Academic Catalog

PSIR501 SOCIAL AND POLITICAL THEORY

Course Code: 3540501
METU Credit (Theoretical-Laboratory hours/week): 3(3-0)
ECTS Credit: 8.0
Department: Political Science And International Relations
Language of Instruction: English
Level of Study: Graduate
Course Coordinator: Lecturer Dr. NIGEL MARK GREAVES
Offered Semester: Fall Semesters.

Course Content

This course will make an in-depth study of some of the key developments and personalities in social and political theory of the modern era. We cover thinkers who offer accounts of how society can be best organised and administered. This is often an urgent question since societies do exist and do have to be ordered and administered. And yet we encounter inevitably deeper-lying questions also as to how society might be organised and administered, not only effectively and efficiently, but so arranged as to do justice to human beings - provide security and freedom, and so on. This causes us to enquire in turn as to the nature of humans and their societies, which raises further questions, such as how it is humans are capable of living in society at all. Are we selfish or altruistic?
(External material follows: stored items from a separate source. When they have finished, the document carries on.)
Calculated properties

[GGA-PBEsol] Ru₅CoNi (R3m): ΔEf = 0.15 eV per atom
[HSE] CdMg7S5Se3 (P3m1) (remark: doubtful: it includes the strain energy of another functional's geometry): ΔEf = -1.39 eV per atom
[RPA@r2SCAN] TiNiCu2 (P4/nmm): ΔEf = -0.18 eV per atom
[r2SCAN-L] HfSnS2Se2 (P-3m1) (remark: doubtful: it includes the strain energy of another functional's geometry): ΔEf = -0.99 eV per atom
[r²SCAN] ZrNbFe3Co (R3m) (remark: doubtful: it includes the strain energy of another functional's geometry): ΔEf = -0.05 eV per atom
[PET-MAD-S 1.6 (machine-learned potential)] TaMo₂S₃Se₃ (Cm) (remark: doubtful: it includes the strain energy of another functional's geometry): ΔEf = -0.85 eV per atom
[MACE-MPA-0 (machine-learned potential)] PtNi₅Al₆ (Cmmm): ΔEf = -0.70 eV per atom
[GGA-PBEsol] PbSn₂CdTe₄ (Pmm2): ΔEf = -0.29 eV per atom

Task: estimate the DFT-PBEsol result for ScFeGe (space group P-62m, no. 189).
Answer: N(E) within ~0.2 eV of EF 0.807 states/eV per atom

Task: estimate the revTPSS result for ZrTaSiGe (space group Pmmm, no. 47) (12 GPa).
Answer: N(E) within ~0.2 eV of EF 0.436 states/eV per atom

At the HSE06 level, RbCa3ZnPAs2 [Pmm2] shows a mean atomic volume of 31.6 Å3/atom. At the r2SCAN level, SnInYSrO₆ [No. 146] (remark: doubtful) shows a directionally averaged hole effective mass (harmonic mean) of 2.595 m_0. At the HSE06 level, MnPbF₆ [No. 148] (cell parameters taken from PbReF₆) (remark: doubtful) shows a calculated Eg of 4.29 eV. At the r2SCAN level, CuRu₂Nb₃ [No. 123] shows a mean density of states in a window of roughly ±0.2 eV centred on EF of 0.914 states/eV per atom, a direction-averaged ωp of 4.778 eV, an in-plane Drude plasma frequency of 5.007 eV, a ħω_p,c of 4.286 eV, a direction-averaged resistivity scaling figure of merit (ρ0λ) of 8.822 10⁻¹⁶ Ω m² and a ρλ figure of merit for basal-plane transport of 7.996 10⁻¹⁶ Ω m². At the MS-PBEl level, Ag₂ZnMg₃ [No. 123] shows a mean atomic volume of 18.1 Å3/atom. At the r2SCAN level, SnSi₂Ge₃ [No. 8] (-2% equibiaxial strain in (001)) shows a calculated Eg of 0.31 eV. At the PET-OMat-S (machine-learned potential) level, RbVOBr2Cl2 [C2] (remark: doubtful: it relaxed to a cell whose proportions differ from the given one's by over 8%) shows a transverse wave speed cT in a polycrystalline solid of 1.051 km s⁻¹ and a Debye temperature from elastic constants of 107.8 K. According to PET-OMat-S (machine-learned potential), Zn₂Cd₂MgS₅ [No. 44] (+1% equibiaxial strain in (001)) has a ΔE vs. the undeformed cell of 0.897 meV/atom and an average in-plane stress (tensile positive) of 0.621 GPa. At the MACE-MPA-0 (machine-learned potential) level, Mg3ZrAg4 [P4/mmm] shows a mean atomic volume of 19.4 Å3/atom. At the HSE06+D3 level, InSe (indium(II) selenide) [No. 12] (uniaxial strain ∥ [001]: -1.5%) shows a calculated Eg of 1.88 eV. As measured, unstrained InSe (phase not stated) has a band gap of 1.3 eV (298 K, direct, bulk). According to r²SCANh+SOC, La2Zr2O5S2 [I4/mmm] (at 6 GPa) has a calculated Eg of 3.12 eV. According to r2SCAN, InK₅O₂S [No. 123] has a wavenumber of the lowest-lying optical phonon at the Brillouin zone centre (negative if imaginary) of -159.2 cm-1. At the MACE-MPA-0 (machine-learned potential) level, FeCoNi2 [P4/mmm] (-1% biaxial strain in the (001) plane) shows a wavenumber of the lowest-lying optical phonon at the Brillouin zone centre (negative if imaginary) of 181.1 cm-1. At the HSE06 level, GaAlIn₂Te₄ [No. 121] shows a mean density of states in a window of roughly ±0.2 eV centred on EF of 0.116 states/eV per atom. According to PBEsol, CrTi₂ [No. 63] ((001) plane strained biaxially by -1.5%, remaining dimensions unchanged) (remark: without LO-TO splitting) has a highest optical phonon frequency at Γ of 281 cm-1. At the rVV10 level, OsNO₂F₆ [No. 65] (at a pressure of 6 GPa) (remark: doubtful: differences from other cells or methods may come from unequal k-meshes, smearings or other settings) shows a maximum site-projected spin moment of 1.601 μB. According to rMS-RPBEl, Al₃Cu₂PtZr₃ [No. 189] has a mean density of states in a window of roughly ±0.2 eV centred on EF of 0.497 states/eV per atom. According to r2SCAN, La₄Se₅S [No. 6] has a wavenumber of the lowest-lying optical phonon at the Brillouin zone centre (negative if imaginary) of 55.00 cm-1. At the PBE0 level, Bi₂MgSrRb₂ [No. 115] shows an elastic stiffness constant C33 of 27.54 GPa, an elastic stiffness constant C44 of 6.89 GPa, a ν_VRH of 0.268, an isotropic aggregate VP of 2.558 km s⁻¹, a transverse wave speed cT in a polycrystalline solid of 1.441 km s⁻¹ and a Debye temperature from elastic constants of 137.7 K. At the HSE06+D3(BJ) level, PtSn₂S₃Se₃ [No. 156] (uniaxial strain ∥ [0001]: +1.2%) shows a mean atomic volume of 21.7 Å3/atom. At the HSE06 level, Rh₆TaW [No. 187] shows a calculated Eg of 0.00 eV. According to vdW-DF-C09, Hf3SnSe6Te2 [P2/m] has a mean density of states in a window of roughly ±0.4 eV centred on EF of 0.227 states/eV per atom. According to PBEsol, IrRuSc₂ [No. 123] has a K0 of 172 GPa. According to r²SCAN+D3(BJ), SrTeSO₆ [No. 146] has a calculated Eg of 3.08 eV.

AgSbSeS (space group #160) by r2SCAN+rVV10 and r2SCAN → centre of the most intense infrared absorption band 183 cm-1, integrated intensity of the strongest infrared absorption band 1071 km/mol, sum of IR intensities 1405 km/mol, highest LO frequency of the IR-active modes 249 cm-1
Mg3AsP (space group #11) by r2SCAN+rVV10 and r2SCAN → centre of the most intense infrared absorption band 395 cm-1, integrated intensity of the strongest infrared absorption band 564 km/mol, sum of IR intensities 2157 km/mol, highest LO frequency of the IR-active modes 447 cm-1
Bi2SnTe4 (space group #166) by r2SCAN+rVV10 and r2SCAN → centre of the most intense infrared absorption band 60 cm-1, integrated intensity of the strongest infrared absorption band 2194 km/mol, sum of IR intensities 4591 km/mol, highest LO frequency of the IR-active modes 142 cm-1
Ca2In2O5 (space group #62) by r2SCAN meta-GGA → centre of the most intense infrared absorption band 307 cm-1, integrated intensity of the strongest infrared absorption band 1142 km/mol, sum of IR intensities 5832 km/mol, highest LO frequency of the IR-active modes 646 cm-1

CuGa3Sb2Te2 in P-4m2; PBEsol; compression modulus: 53 GPa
Calculated properties

r2SCAN gives La3TiBi5 [P63/mcm] (r2SCAN structure) (remark: without dispersion, so weakly bound layers or chains may lie too far apart) a ρ₀λ product along a (constant mean free path approximation) of 63.4 ×10⁻¹⁶ Ω m², a ρ₀λ product along c (constant mean free path approximation) of 19.6 ×10⁻¹⁶ Ω m² and a ρλ product (constant mean free path, from the direction-averaged conductivity) of 36.3 ×10⁻¹⁶ Ω m².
orthorhombic NbNiTe₅ (niobium nickel telluride) (Cmcm, orthorhombic) (r2SCAN-relaxed structure, a < b < c) was studied in HSE06 + Boltzmann transport with a constant relaxation time (remark: the same calculation in r2SCAN missed its lab check on Hall coefficients for a constant mean free path; without dispersion, so weakly bound layers or chains may lie too far apart; a component's sign depends on the scattering that is assumed; so anisotropic that a polycrystal's value can lie far from the mean), where its ordinary weak-field Hall coefficient at 295 K (negative if electron-like) (field along a) equals -30.4 ×10⁻¹⁰ m³/C, its ordinary weak-field Hall coefficient at 295 K (negative if electron-like) (field along b) equals 4.58 ×10⁻¹⁰ m³/C, its ordinary weak-field Hall coefficient at 295 K (negative if electron-like) (field along c) equals -3.60 ×10⁻¹⁰ m³/C and its ordinary weak-field Hall coefficient at 295 K (negative if electron-like) (averaged over directions) equals -9.79 ×10⁻¹⁰ m³/C.
Within RPBE + Boltzmann transport with electron-phonon scattering, orthorhombic intermetallic LiIr₃ (Imm2, orthorhombic) (axes a < c < b) (remark: the same calculation in r2SCAN missed its lab check on Hall coefficients for a constant mean free path) is found to have an ordinary weak-field Hall coefficient at 295 K (negative if electron-like) (field along a) of 2.69 ×10⁻¹⁰ m³/C, an ordinary weak-field Hall coefficient at 295 K (negative if electron-like) (field along b) of 1.36 ×10⁻¹⁰ m³/C, an ordinary weak-field Hall coefficient at 295 K (negative if electron-like) (field along c) of 3.01 ×10⁻¹⁰ m³/C, an ordinary weak-field Hall coefficient at 295 K (negative if electron-like) (averaged over directions) of 2.35 ×10⁻¹⁰ m³/C and a phonon-limited Hall mobility at 295 K (from the means over directions) of 15 cm²/(V s).
trigonal IrGe₄ (iridium germanide) (P3₁21, trigonal) (r2SCAN-optimized geometry) was studied in HSE06 + Boltzmann transport with a constant relaxation time (remark: the same calculation in r2SCAN missed its lab check on Hall coefficients for a constant mean free path; so anisotropic that a polycrystal's value can lie far from the mean), where its ordinary weak-field Hall coefficient at 295 K (negative if electron-like) (field along a) equals 11.7 ×10⁻¹⁰ m³/C, its ordinary weak-field Hall coefficient at 295 K (negative if electron-like) (field along c) equals 35.8 ×10⁻¹⁰ m³/C and its ordinary weak-field Hall coefficient at 295 K (negative if electron-like) (averaged over directions) equals 19.7 ×10⁻¹⁰ m³/C.
gamma-ZrH (P42/mmc) (r2SCAN structure) was studied in HSE06 + Boltzmann transport with a constant mean free path (remark: the same calculation in r2SCAN missed its lab check; the mean Hall coefficient's sign depends on the scattering that is assumed; so anisotropic that a polycrystal's value can lie far from the mean), where its ordinary weak-field Hall coefficient at 295 K (negative if electron-like) (field along a) equals -0.694 ×10⁻¹⁰ m³/C, its ordinary weak-field Hall coefficient at 295 K (negative if electron-like) (field along c) equals -1.10 ×10⁻¹⁰ m³/C and its ordinary weak-field Hall coefficient at 295 K (negative if electron-like) (averaged over directions) equals -0.830 ×10⁻¹⁰ m³/C.
AlB2 (P6/mmm) was studied in r2SCAN + Boltzmann transport with electron-phonon scattering (remark: this method missed its lab check on Hall coefficients for a constant mean free path), where its ordinary weak-field Hall coefficient at 295 K (negative if electron-like) (field along a) equals -1.63 ×10⁻¹⁰ m³/C, its ordinary weak-field Hall coefficient at 295 K (negative if electron-like) (field along c) equals 0.329 ×10⁻¹⁰ m³/C, its ordinary weak-field Hall coefficient at 295 K (negative if electron-like) (averaged over directions) equals -0.974 ×10⁻¹⁰ m³/C and its phonon-limited Hall mobility at 295 K (from the means over directions) equals 25 cm²/(V s).
rocksalt zirconium monophosphide (r2SCAN-optimized geometry) was studied in PBEsol + Boltzmann transport with a constant mean free path (remark: the same calculation in r2SCAN missed its lab check), where its ordinary weak-field Hall coefficient at 295 K (negative if electron-like) equals -1.81 ×10⁻¹⁰ m³/C.
α-MgPd3 (I4/mmm) (r2SCAN structure) was studied in HSE06 + Boltzmann transport with a constant relaxation time (remark: the same calculation in r2SCAN missed its lab check on Hall coefficients for a constant mean free path; the mean Hall coefficient's sign depends on the scattering that is assumed), where its ordinary weak-field Hall coefficient at 295 K (negative if electron-like) (field along a) equals -3.13 ×10⁻¹⁰ m³/C, its ordinary weak-field Hall coefficient at 295 K (negative if electron-like) (field along c) equals -3.14 ×10⁻¹⁰ m³/C and its ordinary weak-field Hall coefficient at 295 K (negative if electron-like) (averaged over directions) equals -3.13 ×10⁻¹⁰ m³/C.
cubic intermetallic Li₂IrGa (F4̄3m, cubic) (r2SCAN-optimized geometry) was studied in HSE06 + Boltzmann transport with a constant mean free path (remark: the same calculation in r2SCAN missed its lab check; the mean Hall coefficient's sign depends on the scattering that is assumed), where its ordinary weak-field Hall coefficient at 295 K (negative if electron-like) equals -0.400 ×10⁻¹⁰ m³/C.
Within r2SCAN + SOC + Boltzmann transport with a constant mean free path, ZrPtGe (Pnma) (r2SCAN structure, axes b < a < c) (remark: the same calculation in r2SCAN missed its lab check; its Fermi surface is small, so slight doping could change this greatly) is found to have an ordinary weak-field Hall coefficient at 295 K (negative if electron-like) (field along a) of -271 ×10⁻¹⁰ m³/C, an ordinary weak-field Hall coefficient at 295 K (negative if electron-like) (field along b) of 39.7 ×10⁻¹⁰ m³/C, an ordinary weak-field Hall coefficient at 295 K (negative if electron-like) (field along c) of 125 ×10⁻¹⁰ m³/C and an ordinary weak-field Hall coefficient at 295 K (negative if electron-like) (averaged over directions) of -35.7 ×10⁻¹⁰ m³/C.
orthorhombic Zr₃As₂ (zirconium arsenide) (Pnma, orthorhombic) (structure optimized with r2SCAN, axes chosen so that a > c > b) was studied in HSE06 + Boltzmann transport with a constant relaxation time (remark: the same calculation in r2SCAN missed its lab check on Hall coefficients for a constant mean free path; a component's sign depends on the scattering that is assumed), where its ordinary weak-field Hall coefficient at 295 K (negative if electron-like) (field along a) equals -7.33 ×10⁻¹⁰ m³/C, its ordinary weak-field Hall coefficient at 295 K (negative if electron-like) (field along b) equals -38.8 ×10⁻¹⁰ m³/C, its ordinary weak-field Hall coefficient at 295 K (negative if electron-like) (field along c) equals 4.98 ×10⁻¹⁰ m³/C and its ordinary weak-field Hall coefficient at 295 K (negative if electron-like) (averaged over directions) equals -13.7 ×10⁻¹⁰ m³/C.
Within r2SCAN + Boltzmann transport with a constant relaxation time, B2 ruthenium aluminide (Pm3̄m, cubic) (r2SCAN-optimized geometry) (remark: this method missed its lab check on Hall coefficients for a constant mean free path) is found to have an ordinary weak-field Hall coefficient at 295 K (negative if electron-like) of 1.17 ×10⁻¹⁰ m³/C.
monoclinic BaAs₃ (barium arsenide) (C2/m, monoclinic) (r²SCAN geometry, cell setting with c < b < a) was studied in r2SCAN + Boltzmann transport with a constant relaxation time (remark: this method missed its lab check on Hall coefficients for a constant mean free path; without dispersion, so weakly bound layers or chains may lie too far apart; its Fermi surface is small, so slight doping could change this greatly; it has a gap, or nearly one, in some functional, so may be no metal; so anisotropic that a polycrystal's value can lie far from the mean), where its ordinary weak-field Hall coefficient at 295 K (negative if electron-like) (averaged over directions) equals -368 ×10⁻¹⁰ m³/C.
Within PBEsol + Boltzmann transport with a constant relaxation time, hexagonal intermetallic AuCd₃ (P6₃cm, hexagonal) (r2SCAN-optimized geometry) (remark: the same calculation in r2SCAN missed its lab check on Hall coefficients for a constant mean free path) is found to have an ordinary weak-field Hall coefficient at 295 K (negative if electron-like) (field along a) of 2.01 ×10⁻¹⁰ m³/C, an ordinary weak-field Hall coefficient at 295 K (negative if electron-like) (field along c) of -0.183 ×10⁻¹⁰ m³/C and an ordinary weak-field Hall coefficient at 295 K (negative if electron-like) (averaged over directions) of 1.28 ×10⁻¹⁰ m³/C.
Within r2SCAN + Boltzmann transport with a constant mean free path, 1T-RhTe2 (P-3m1) (r2SCAN structure) (remark: this method missed its lab check; without dispersion, so weakly bound layers or chains may lie too far apart) is found to have an ordinary weak-field Hall coefficient at 295 K (negative if electron-like) (field along a) of 1.30 ×10⁻¹⁰ m³/C, an ordinary weak-field Hall coefficient at 295 K (negative if electron-like) (field along c) of 3.83 ×10⁻¹⁰ m³/C and an ordinary weak-field Hall coefficient at 295 K (negative if electron-like) (averaged over directions) of 2.14 ×10⁻¹⁰ m³/C.
Within PBEsol + Boltzmann transport with a constant mean free path, trigonal cobalt ditelluride (P3̄m1, trigonal) (r2SCAN-optimized geometry) (remark: the same calculation in r2SCAN missed its lab check; without dispersion, so weakly bound layers or chains may lie too far apart; so anisotropic that a polycrystal's value can lie far from the mean) is found to have an ordinary weak-field Hall coefficient at 295 K (negative if electron-like) (field along a) of 2.43 ×10⁻¹⁰ m³/C, an ordinary weak-field Hall coefficient at 295 K (negative if electron-like) (field along c) of 3.86 ×10⁻¹⁰ m³/C and an ordinary weak-field Hall coefficient at 295 K (negative if electron-like) (averaged over directions) of 2.91 ×10⁻¹⁰ m³/C.
Within LAK + Boltzmann transport with a constant mean free path, trigonal LiZrSe₂ (lithium zirconium selenide) (P3̄m1, trigonal) (r2SCAN-optimized geometry) (remark: the same calculation in r2SCAN missed its lab check; the lattice has imaginary phonons at 295 K in one or more functionals; so anisotropic that a polycrystal's value can lie far from the mean) is found to have an ordinary weak-field Hall coefficient at 295 K (negative if electron-like) (field along a) of -2.18 ×10⁻¹⁰ m³/C, an ordinary weak-field Hall coefficient at 295 K (negative if electron-like) (field along c) of -3.92 ×10⁻¹⁰ m³/C and an ordinary weak-field Hall coefficient at 295 K (negative if electron-like) (averaged over directions) of -2.76 ×10⁻¹⁰ m³/C.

Are our natures fixed or malleable? Do humans make society or does society somehow make humans? These are some of the fascinating themes to be covered. We range from Hobbes, Locke, Rousseau and the early contract theorists through to the rise of German reason in the 19th century, post-Enlightenment criticism, to more recent 20th century postmodernist arguments. We shall identify some key topics and principles which seem to encapsulate the concerns of political and social speculation, together with the practical political and social problems of the age in question.